Engaging climate conscious citizens in Aarhus
Sara Andersson, Innovation Consultant, Centre for Innovation from the City of Aarhus, led a discussion on “Citizen engagement into the green transition” focused on the city’s climate programme Aarhus Transitions. As part of the 2021-2024 Climate Action Plan, this programme is built around knowledge and education, democracy and community. The city has emphasised building partnerships among community groups, academia, businesses and cultural actors to co-create experimental solutions. Additionally, hands-on climate learning experiences for the city’s youth ensure involvement for future generations. To foster democracy, Aarhus utilises climate citizen assemblies composed of representatively selected citizens.
Urban data in Hamburg
Pierre Gras, Head of Urban Data Hub, Agency for Geoinformation and Surveying, Free and Hanseatic at the City of Hamburg, introduced the city’s Urban Data Platform. The session emphasised the benefits of open and standardised data platforms in supporting innovation and analytics. Hamburg uses a digital ‘twin city’ called Cockpit Social Infrastructure to aid urban planning. The tool operates using an interface that connects the Urban Data Platform and municipal planners to facilitate decision-making.
Michael Fischer, Free and Hanseatic City of Hamburg, Agency for Geoinformation and Surveying, discussed the scalability of this infrastructure and the Urban Data Platform. Attendees were especially interested in the Cockpit Social Infrastructure, and they discussed the benefits at the end of the session.
Human centricity in Antwerp
Michael Desloover, Coordinator Digital Transformation from the City of Antwerp, explained how the city designs their services from a human centric point of view. By using innovation labs, Antwerp has been able to focus their digital acceleration on city users and their needs. One example is the way the city has transformed social services to consider the user experience at every touchpoint.
Decarbonisation efforts in Milan
Marco Persico, Urban Resilience Department, Municipality of Milan, moderated Milan’s session on decarbonisation through digitalisation and citizen engagement. He first outlined Milan’s top concerns, including poor air quality and extreme weather events like flooding and heatwaves. To address these, ensuring consistency across multiple strategies has been essential for Milan.

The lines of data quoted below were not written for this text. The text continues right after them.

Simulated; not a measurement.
{"formula": "C12H26O2", "space_group": "P2_1/c", "property": "electric field gradients and quadrupole couplings", "method": {"name": "r²SCAN+rVV10", "program": "dft", "known_error": "In our tests on 74 crystals, 83 quadrupole couplings of various elements lay typically 10% from the measured ones, and within 25% four times in five, though small ones can be far off."}, "notes": ["The gradients are for atoms at rest. Vzz is the tensor's principal value of largest size. A coupling is the size of eQVzz/h, for the isotope's tabulated quadrupole moment Q (Stone, IAEA, INDC(NDS)-0833, 2021). A site's number counts its element's sites in the structure's order.", "Our tests had no ²H. Where water or a CH₃, NH₃ or NH₄ group turns, a measured coupling is an average, and can be far smaller.", "The remaining notes are on the crystal's structure and ground state.", "In a crystal of molecules, the gap in r²SCAN+rVV10 was typically 35 to 45% narrower than by G₀W₀ in our tests."], "caution": "Some of these results are doubtful; see the notes after them.", "structure": {"cell": {"a": 4.681, "b": 5.042, "c": 24.008, "beta": 93.04}, "sites": [["C", "4e", 0.0476, -0.0051, 0.1203], ["C", "4e", 0.1349, 0.2364, 0.5979], ["C", "4e", 0.143, 0.5168, 0.3305], ["C", "4e", 0.2278, 0.2519, 0.8089], ["C", "4e", 0.3215, 0.257, 0.5481], ["C", "4e", 0.4069, 0.5108, 0.0249], ["H", "4e", 0.0575, 0.6207, 0.9139], ["H", "4e", 0.0624, 0.1191, 0.9134], ["H", "4e", 0.0304, 0.6282, 0.2969], ["H", "4e", 0.036, 0.1348, 0.2953], ["H", "4e", 0.2396, 0.6193, 0.6329], ["H", "4e", 0.2082, 0.1281, 0.0149], ["H", "4e", 0.2477, 0.124, 0.6315], ["H", "4e", 0.2138, 0.6254, 0.0131], ["H", "4e", 0.3369, 0.6292, 0.3427], ["H", "4e", 0.3408, 0.1339, 0.3422], ["H", "4e", 0.5146, 0.1282, 0.0598], ["H", "4e", 0.4756, 0.1078, 0.2521], ["H", "4e", 0.4798, 0.1261, 0.442], ["O", "4e", 0.4087, 0.2169, 0.7634]], "relaxed_in": "r²SCAN+rVV10", "starting_structure": "a measured one from the Crystallography Open Database"}, "values": {"sites": {"C1": {"Vzz_1e21_V_per_m2": -0.36, "asymmetry": 0.48}, "C2": {"Vzz_1e21_V_per_m2": -0.31, "asymmetry": 0.18}, "C3": {"Vzz_1e21_V_per_m2": -0.48, "asymmetry": 0.24}, "C4": {"Vzz_1e21_V_per_m2": 3.78, "asymmetry": 0.07}, "C5": {"Vzz_1e21_V_per_m2": -0.25, "asymmetry": 0.07}, "C6": {"Vzz_1e21_V_per_m2": -0.26, "asymmetry": 0.08}, "H1": {"Vzz_1e21_V_per_m2": 2.72, "asymmetry": 0.02, "isotope": "2H", "quadrupole_coupling_size_MHz": 0.188, "highest_NQR_line_MHz": 0.142}, "H2": {"Vzz_1e21_V_per_m2": 2.71, "asymmetry": 0.03, "isotope": "2H", "quadrupole_coupling_size_MHz": 0.188, "highest_NQR_line_MHz": 0.142}, "H3": {"Vzz_1e21_V_per_m2": 2.7, "asymmetry": 0.02, "isotope": "2H", "quadrupole_coupling_size_MHz": 0.187, "highest_NQR_line_MHz": 0.141}, "H4": {"Vzz_1e21_V_per_m2": 2.59, "asymmetry": 0.07, "isotope": "2H", "quadrupole_coupling_size_MHz": 0.179, "highest_NQR_line_MHz": 0.138}, "H5": {"Vzz_1e21_V_per_m2": 2.73, "asymmetry": 0.03, "isotope": "2H", "quadrupole_coupling_size_MHz": 0.188, "highest_NQR_line_MHz": 0.143}, "H6": {"Vzz_1e21_V_per_m2": 2.71, "asymmetry": 0.02, "isotope": "2H", "quadrupole_coupling_size_MHz": 0.188, "highest_NQR_line_MHz": 0.142}, "H7": {"Vzz_1e21_V_per_m2": 2.7, "asymmetry": 0.02, "isotope": "2H", "quadrupole_coupling_size_MHz": 0.187, "highest_NQR_line_MHz": 0.141}, "H8": {"Vzz_1e21_V_per_m2": 2.72, "asymmetry": 0.02, "isotope": "2H", "quadrupole_coupling_size_MHz": 0.188, "highest_NQR_line_MHz": 0.142}, "H9": {"Vzz_1e21_V_per_m2": 2.72, "asymmetry": 0.02, "isotope": "2H", "quadrupole_coupling_size_MHz": 0.188, "highest_NQR_line_MHz": 0.142}, "H10": {"Vzz_1e21_V_per_m2": 2.64, "asymmetry": 0.07, "isotope": "2H", "quadrupole_coupling_size_MHz": 0.182, "highest_NQR_line_MHz": 0.14}, "H11": {"Vzz_1e21_V_per_m2": 2.72, "asymmetry": 0.02, "isotope": "2H", "quadrupole_coupling_size_MHz": 0.188, "highest_NQR_line_MHz": 0.142}, "H12": {"Vzz_1e21_V_per_m2": 3.33, "asymmetry": 0.18, "isotope": "2H", "quadrupole_coupling_size_MHz": 0.23, "highest_NQR_line_MHz": 0.183}, "H13": {"Vzz_1e21_V_per_m2": 2.72, "asymmetry": 0.02, "isotope": "2H", "quadrupole_coupling_size_MHz": 0.188, "highest_NQR_line_MHz": 0.142}, "O": {"Vzz_1e21_V_per_m2": -16.7, "asymmetry": 0.84, "Vzz_axis": "at 89° to the line to its nearest atom, an H", "isotope": "17O", "quadrupole_coupling_size_MHz": 10.3, "highest_NQR_line_MHz": 2.81}}}, "ground_state": {"method": "r²SCAN+rVV10", "program": "dft", "energy_above_hull_meV_per_atom": 64, "magnetic_order": "none"}, "notes_on_the_results": {"notes": ["By Löwdin's projections, O's p orbital along the axis of Vzz holds 1.93 electrons, and the two across it 1.50 each on average. These counts move charge from anions to cations, so they compare only between sites with like neighbours, and to about 0.03 electron. In our tests such counts followed large changes of a gradient, but not always those of about 10%.", "Where the asymmetry is near 1, Vzz's sign and axis say little.", "The remaining notes are on the crystal's structure and ground state.", "Its volume ends 10% smaller than in the measured structure from which it began. The calculation leaves out thermal and zero-point expansion."]}, "run_times": {"this_property": ["r²SCAN+rVV10 single point with electric field gradients (80 atoms, 84 k-points): 15 s on 16 vCPUs (AMD EPYC).", "r²SCAN+rVV10 single point (80 atoms, 84 k-points): 21 s on 16 vCPUs (AMD EPYC).", "Together these used 9.6 vCPU-minutes."]}}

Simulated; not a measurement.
{"material": "amorphous Si₉₁Al₉ oxynitride with 81% N", "family": "silicate glasses and oxynitrides", "design": {"base": "Si", "second": "Al", "second_percent": 9, "third": null, "third_percent": 0, "fourth": null, "fourth_percent": 0, "nitrogen": 81}, "nominal_atomic_percent": {"Al": 3.76, "N": 47.13, "O": 11.06, "Si": 38.05}, "method": "One cell of this glass, which learned potentials quenched from the melt and DFT then relaxed. One cell's values scatter about the glass's. Springs kept the hot anions from pairing. So fast a quench leaves more disorder than a real glass has, and the composition may really crystallise or unmix. VASP then calculated the cells in r²SCAN+rVV10 at one k-point, without spin. A cell counts as relaxed if no force is over 0.15 eV/Å. A learned potential proposes how the ions follow a strain or a field, and directions in which it slides are pinned. That can leave one cell's modulus a fifth too high. The moduli are Voigt's averages, an upper bound. Neighbours are counted within 1.32 times the cation's usual distance to its three nearest anions, and their means are over the cations. The mean bond length averages each kind of bond's median. The formation energy is from the elements' crystals and molecules, whose runs had their own cutoff and k-meshes, with no correction. The electrons' responses are plain r²SCAN's. The spectrum is of independent electrons on a finer mesh, with the empty bands raised by HSE06's shift. Tauc's line is fitted where α is 30,000 to 200,000 per cm, and no gap is given where it ends well below the cells' lowest transitions. The index is at 633 nm, from ε∞ in a finite field, with that spectrum's dispersion.", "check_against_measurements": {"summary": "Against measurements on dense films and bulk glasses of oxides and oxynitrides, this method's mean error, and its root-mean-square error in a change, were: density 1% low and 5% (45 cases); Young's modulus 18% low and 21% (29 cases); index 1% high and 3% (34 cases); dielectric constant κ 3% low and 37% (76 cases); Tauc gap 13% low and 23% (31 cases, and 1 with no value). Over amorphous materials of all sorts, they were 1% high and 2% for 50 bond lengths, and 1% high and 13% for 53 coordination numbers. No formation energy or thermal conductivity was compared.", "properties": {"density": {"bar": "met", "least_change_taken_as_resolved": "12%"}, "Young's modulus": {"bar": "missed, with an error in a change of 21% (23% among films), against a bar of 11% and 64% for predicting no change", "least_change_taken_as_resolved": "26%"}, "refractive index": {"bar": "missed, with an error in a change of 4.1% among films, against a bar of 3.5% and 19% for predicting no change", "least_change_taken_as_resolved": "7%"}, "dielectric constant κ": {"bar": "missed, with an error in a change of 37% (45% among films), against a bar of 15% and 90% for predicting no change", "least_change_taken_as_resolved": "57%"}, "Tauc gap": {"bar": "missed, with an error in a change of 23%, against a bar of 9% and 39% for predicting no change", "least_change_taken_as_resolved": "26%"}, "mean bond length": {"bar": "missed, with an error in a change of 2.7% among films, against a bar of 2% and 22% for predicting no change", "least_change_taken_as_resolved": "4%"}, "mean coordination number": {"bar": "missed, with an error in a change of 13% (15% among films), against a bar of 10% and 69% for predicting no change", "least_change_taken_as_resolved": "17%"}}}, "atoms_in_the_cell": {"Al": 3, "N": 49, "O": 11, "Si": 40}, "density_g_per_cm3": 3.044, "youngs_modulus_gpa": 252.489, "mean_coordination": 4.116, "mean_bond_length_angstrom": 1.74, "formation_energy_ev_per_atom": -1.402, "static_dielectric_constant": 8.489, "refractive_index": 1.965, "tauc_gap_ev": 5.143, "bulk_modulus_gpa": 174.443, "shear_modulus_gpa": 100.292, "electronic_dielectric_constant": 3.767, "hse06_gap_between_levels_at_gamma_ev": 4.755, "failures": [], "structure_from_the_learned_potential": {"cubic_cell_side_angstrom": 10.415, "positions_angstrom": {"Al": [[4.976, 3.876, 3.743], [3.211, 1.674, 9.815], [5.711, 8.853, 10.114]], "N": [[5.08, 0.984, 7.348], [7.394, 10.36, 5.69], [7.356, 6.489, 8.334], [2.792, 5.563, 0.77], [2.443, 1.061, 8.252], [9.372, 8.267, 9.433], [6.97, 8.715, 3.321], [0.67, 1.9, 2.132], [7.0, 3.367, 1.143], [5.998, 3.889, 7.892], [4.974, 6.308, 7.343], [5.481, 9.959, 1.254], [4.384, 5.426, 4.436], [8.588, 3.81, 8.44], [9.248, 5.49, 4.403], [8.656, 5.569, 10.343], [1.236, 8.843, 4.496], [4.195, 7.672, 9.952], [2.191, 6.847, 2.972], [7.338, 1.365, 8.166], [4.967, 6.942, 2.186], [8.975, 3.279, 3.071], [10.4, 6.814, 7.04], [2.574, 1.28, 3.416], [2.326, 4.0, 3.114], [5.011, 0.598, 3.46], [6.311, 9.027, 8.199], [2.907, 0.774, 1.006], [7.008, 7.778, 0.465], [0.788, 9.3, 1.582], [1.375, 8.221, 9.318], [3.277, 0.049, 5.617], [4.948, 2.264, 9.806], [5.504, 5.132, 0.014], [7.64, 5.974, 2.303], [2.495, 5.023, 6.115], [10.257, 1.855, 7.596], [4.443, 3.08, 2.059], [10.044, 0.523, 4.589], [0.389, 0.294, 9.956], [0.875, 4.872, 9.058], [8.688, 2.618, 5.707], [7.633, 1.029, 3.093], [0.313, 9.617, 7.19], [3.773, 7.673, 5.101], [6.708, 3.547, 4.005], [1.214, 2.642, 5.084], [0.05, 4.475, 6.603], [0.186, 5.018, 1.949]], "O": [[9.118, 8.468, 5.191], [2.5, 6.695, 7.77], [3.307, 9.162, 3.044], [3.542, 9.076, 7.833], [3.955, 2.834, 4.968], [3.476, 4.471, 8.817], [2.303, 3.05, 0.272], [6.707, 7.709, 5.861], [9.796, 3.175, 0.274], [9.961, 7.455, 2.714], [7.887, 5.133, 6.219]], "Si": [[4.965, 5.067, 8.583], [5.347, 3.307, 0.669], [2.285, 4.549, 9.931], [0.775, 0.591, 8.264], [0.023, 2.875, 6.215], [9.523, 5.746, 6.04], [2.473, 3.84, 4.85], [6.388, 10.276, 2.743], [3.852, 6.137, 5.968], [6.685, 7.432, 2.137], [1.84, 5.383, 2.226], [2.755, 2.544, 2.115], [2.916, 9.054, 4.702], [6.582, 0.054, 7.283], [8.145, 7.135, 9.768], [5.797, 2.214, 8.342], [0.114, 8.133, 8.092], [3.859, 1.212, 4.514], [0.924, 1.475, 3.867], [8.235, 4.043, 4.573], [7.29, 5.059, 0.852], [4.014, 10.366, 2.124], [1.017, 8.151, 2.911], [8.627, 2.293, 7.685], [9.356, 5.96, 2.783], [1.268, 5.517, 7.358], [3.558, 0.191, 7.295], [6.272, 7.482, 7.421], [7.527, 8.756, 4.963], [8.385, 1.069, 4.725], [10.401, 9.468, 5.46], [4.308, 6.412, 0.682], [10.135, 3.34, 1.86], [1.155, 0.52, 1.086], [9.703, 4.397, 9.605], [3.893, 6.823, 3.563], [7.432, 2.7, 2.682], [7.433, 4.843, 7.774], [0.27, 8.992, 10.358], [2.948, 7.903, 8.794]]}}, "structure_relaxed_by_dft": {"cubic_cell_side_angstrom": 10.408, "positions_angstrom": {"Al": [[4.972, 3.867, 3.749], [3.211, 1.672, 9.811], [5.709, 8.852, 10.106]], "N": [[5.08, 0.98, 7.347], [7.384, 10.357, 5.684], [7.363, 6.488, 8.32], [2.791, 5.553, 0.77], [2.443, 1.069, 8.246], [9.369, 8.262, 9.426], [6.97, 8.707, 3.315], [0.665, 1.891, 2.13], [6.997, 3.367, 1.143], [5.987, 3.883, 7.881], [4.979, 6.298, 7.339], [5.477, 9.954, 1.251], [4.351, 5.406, 4.442], [8.578, 3.812, 8.432], [9.227, 5.494, 4.395], [8.649, 5.571, 10.334], [1.234, 8.841, 4.493], [4.193, 7.668, 9.943], [2.183, 6.84, 2.975], [7.339, 1.361, 8.164], [4.962, 6.929, 2.192], [8.974, 3.281, 3.079], [10.397, 6.808, 7.036], [2.579, 1.287, 3.41], [2.309, 3.998, 3.109], [5.012, 0.604, 3.452], [6.313, 9.019, 8.199], [2.904, 0.77, 1.006], [6.997, 7.762, 0.465], [0.801, 9.288, 1.58], [1.378, 8.201, 9.309], [3.274, 0.053, 5.612], [4.945, 2.262, 9.805], [5.499, 5.126, 0.015], [7.638, 5.969, 2.297], [2.494, 5.005, 6.13], [10.251, 1.854, 7.589], [4.437, 3.091, 2.063], [10.038, 0.528, 4.587], [0.4, 0.291, 9.951], [0.873, 4.858, 9.044], [8.684, 2.614, 5.71], [7.635, 1.025, 3.082], [0.322, 9.618, 7.184], [3.766, 7.662, 5.099], [6.7, 3.537, 4.002], [1.225, 2.636, 5.086], [0.049, 4.478, 6.584], [0.179, 5.019, 1.942]], "O": [[9.111, 8.461, 5.203], [2.508, 6.698, 7.738], [3.301, 9.156, 3.042], [3.542, 9.074, 7.817], [3.952, 2.83, 4.966], [3.472, 4.468, 8.811], [2.293, 3.045, 0.274], [6.696, 7.704, 5.856], [9.792, 3.171, 0.273], [9.957, 7.456, 2.714], [7.874, 5.116, 6.205]], "Si": [[4.962, 5.061, 8.579], [5.346, 3.306, 0.674], [2.28, 4.544, 9.923], [0.778, 0.598, 8.26], [0.03, 2.875, 6.207], [9.517, 5.748, 6.026], [2.479, 3.847, 4.844], [6.388, 10.27, 2.737], [3.832, 6.14, 5.986], [6.679, 7.419, 2.136], [1.831, 5.38, 2.221], [2.753, 2.551, 2.11], [2.914, 9.05, 4.705], [6.582, 0.052, 7.283], [8.14, 7.135, 9.761], [5.797, 2.211, 8.341], [0.117, 8.13, 8.081], [3.859, 1.209, 4.511], [0.931, 1.475, 3.867], [8.214, 4.048, 4.588], [7.287, 5.057, 0.848], [4.014, 10.362, 2.122], [1.022, 8.148, 2.911], [8.623, 2.294, 7.683], [9.347, 5.961, 2.776], [1.265, 5.508, 7.349], [3.553, 0.2, 7.288], [6.267, 7.475, 7.416], [7.52, 8.751, 4.96], [8.378, 1.072, 4.722], [10.395, 9.468, 5.458], [4.301, 6.408, 0.682], [10.127, 3.337, 1.861], [1.151, 0.521, 1.092], [9.69, 4.396, 9.598], [3.882, 6.807, 3.565], [7.435, 2.697, 2.679], [7.423, 4.841, 7.767], [0.278, 8.981, 10.351], [2.954, 7.9, 8.78]]}}, "run_times": ["melt and quench on the learned potential PET-MAD-S 1.6 (with VASP's single points, to correct its pressure), 6 runs (98 to 103 atoms): 5,552 to 8,098 s each on 4 vCPUs (AMD EPYC).", "r²SCAN+rVV10 relaxation in VASP, 6 runs (98 to 103 atoms): 167 to 418 s each on 16 vCPUs (AMD EPYC, Intel Xeon).", "r²SCAN response to a field in VASP, 4 runs (98 to 103 atoms): 414 to 1,037 s each on 16 vCPUs (AMD EPYC, Intel Xeon).", "r²SCAN+rVV10 force constants in VASP, 4 runs (98 to 103 atoms): 406 to 541 s each on 16 vCPUs (AMD EPYC, Intel Xeon).", "r²SCAN+rVV10 elastic constants in VASP, 6 runs (98 to 103 atoms): 556 to 787 s each on 16 vCPUs (AMD EPYC, Intel Xeon).", "HSE06 levels in VASP, 4 runs (98 to 103 atoms): 55 to 114 s each on 16 vCPUs (AMD EPYC, Intel Xeon).", "r²SCAN optical spectrum in VASP, 4 runs (98 to 103 atoms): 273 to 479 s each on 16 vCPUs (AMD EPYC, Intel Xeon)."]}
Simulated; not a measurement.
{"formula": "Mg2AgAu5", "space_group": "I4/mmm", "property": "optical response and colour of a metal", "method": {"name": "r²SCAN", "program": "dft", "known_error": "In our tests on 21 metals, its reflectance near 633 nm missed the measured one by 4 percentage points in the median, but by 19 to 28 in copper, TiN and AuAl₂, and in an earlier test by 38 in VN."}, "notes": ["The spectrum is that of independent particles, without local fields or spin–orbit coupling. The free electrons' damping isn't calculated, but taken as 0.1 eV. The transitions between bands are smeared by 0.1 eV, and their lifetimes, which would smooth peaks and dips, are left out.", "A reflectance is a flat surface's at normal incidence, and the colour is that of its mirror reflection in daylight. They and ε are means over polarisations. The film is free-standing and has that mean ε, and the sunlight is AM1.5G. The sphere is far smaller than the wavelength, and a value for a range is a mean over photon energy.", "r²SCAN puts the filled d bands of Au too high, so any transitions from them begin too low, in a true metal by some tenths of an eV.", "The lowest plasmon is taken as the first energy at which ε₁ rises through zero with an ε₂ under 2, or under 5 if that zero is sharp."], "structure": {"cell": {"a": 5.865, "c": 8.038}, "sites": [["Mg", "4c", 0, 0.5, 0], ["Ag", "2a", 0, 0, 0], ["Au", "2b", 0, 0, 0.5], ["Au", "8f", 0.25, 0.25, 0.25]], "relaxed_in": "r²SCAN", "starting_structure": "a calculated one from the Alexandria database"}, "values": {"unscreened_plasma_energy_of_free_electrons_eV": 7.74, "least_unscreened_plasma_energy_over_polarisations_eV": 7.53, "polarisation_of_plasmon_and_onset": "none, as they are those of the mean ε", "lowest_plasmon_eV": null, "interband_onset_eV": null, "reflectance_percent": {"450 nm": 61, "550 nm": 63, "633 nm": 76, "650 nm": 79}, "permittivity_at_633_nm": {"ε1": -12, "ε2": 7.0}, "interband_ε2": {"0.5 eV": 56, "0.75 eV": 19, "1 eV": 11, "1.25 eV": 7.2, "1.5 eV": 4.9, "2 eV": 6.5, "3 eV": 6.7, "5 eV": 4.0}, "plasmonic_quality_−ε1/ε2_at_633_nm": 1.7, "colour_CIELAB": {"L*": 85, "a*": 6, "b*": 5, "C*": 7}, "sunlight_absorbed_by_an_opaque_piece_percent": 20, "daylight_through_a_10_nm_film_percent": 40, "width_of_hyperbolic_range_eV": 0.0, "absorption_of_a_small_sphere_in_water_um2_per_um3": {"400 to 700 nm": 26, "700 to 1350 nm": 1.4}, "mean_interband_ε2_from_800_to_2500_nm": 15}, "ground_state": {"method": "r²SCAN", "program": "dft", "energy_above_hull_meV_per_atom": 21, "magnetic_order": "none"}, "notes_on_the_results": {"notes": ["The free electrons' plasma energy is 7.74 eV (7.8 across c and 7.5 along c). The mean ε₁ first rises through zero at 7.31 eV, but with an ε₂ of 2.9 that is too damped to count as a plasmon. With such a loss a zero counts only if its width is under a fifth of its energy, and this one's width is more than that energy. The mean ε has no plasmon up to 20 eV.", "Up to 8 eV, the mean ε₂ of the transitions between bands has a local peak of 9.1 at 2.4 eV. It is already over 1 at 0.3 eV, the lowest energy that is looked at, so no onset is given.", "At 633 nm, depending on the polarisation, it reflects 78% across c and 74% along c, a contrast of 3 points by the unrounded values.", "The absorption of a small sphere of it in water has no strong, clear peak between 0.5 and 5 eV, but rises to 101 μm² per μm³ by 5 eV. The sphere's plasmon needs ε₁ near −3.5 and a small ε₂.", "From 7.05 eV to 7.39 eV, ε₁ is negative for one polarisation and positive for another, and that is the widest of several such stretches. But to count as hyperbolic it has to be larger in size than ε₂ in both, and no such range is 0.05 eV wide. Within that stretch it comes nearest at 7.25 eV, where ε is −0.07 + 2.9i across c and 0.07 + 3.0i along c.", "The remaining notes are on the crystal's structure and ground state.", "The crystal's relaxation began in space group Fmmm with 8 atoms in the primitive cell, and ended within 0.03 Å of the higher symmetry of space group I4/mmm."]}, "run_times": {"this_property": ["r²SCAN single point with independent-particle optics (8 atoms, 432 k-points, 110 bands, k·p interpolation between the k-points): 63 s on 4 vCPUs (AMD EPYC)."]}}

Isabel Riboldi, Municipality of Milan, and Marta Papetti, AMAT, discussed how the Air Quality and Climate Plan aims to decarbonise the city. Through efforts such as Sharing Cities, EUGUGLE and NRG2PEERS, the city has begun to implement alternative mobility and energy efficiency measures. Across these projects, the city has learned that citizen engagement in processes, interdisciplinary approaches, data collection and sharing and innovative cost models have been key factors contributing to success.
Cities enjoyed having the opportunity to hear from their peers about efforts that have been successful and receive advice for addressing challenges. Knowledge and resource sharing is at the foundation of the ICC’s mission, and these mentor-led sessions were a true reflection of that.